→ **TASK TO COMPLETE**
When a line in the listing contains the string "wide", pick it out and copy it.

--- PROVIDED DATA Enclosed Below ---

LiInO2 ($E_g$ = 4.0 eV) is a wide-gap material.

How wide is the bandgap in LiF? It's 13.7 eV.

With a bandgap of 3.27 eV, Li0.5Zn0.5Ge1.5Ga0.5N3 is a wide-gap material.

For Li2CdSiS4, $E_g$ = 3.76 eV.

LiBr possesses a bandgap of 7.6 eV.

$E_g$(Li4MgGe2S7) = 4.12 eV.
compound & method & density [g/cm³] \\
\hline
TiN (Fm-3m, osbornite, calculated from unit cell) & experiment & 5.4 \\
ZnCO3 (R-3c, calcite type) & experiment & 4.43 \\
H2O (ice Ic) & experiment & 0.93 \\
KMg3(AlSi3O10)(OH)2 (C2/m, phlogopite) & experiment & 2.8 \\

Measured properties

When Ni (dilute, for Cu) is measured, the activation energy of diffusion is 255 kJ/mol.
When Fe0.92Si0.08 (α, chemical diffusion, for Si, 1073 to 1673 K) is measured, the activation energy of diffusion is 248.9 kJ/mol.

--- End of Enclosed PROVIDED DATA ---

→ **FINAL ANSWER**
LiInO2 ($E_g$ = 4.0 eV) is a wide-gap material.
How wide is the bandgap in LiF? It's 13.7 eV.
With a bandgap of 3.27 eV, Li0.5Zn0.5Ge1.5Ga0.5N3 is a wide-gap material.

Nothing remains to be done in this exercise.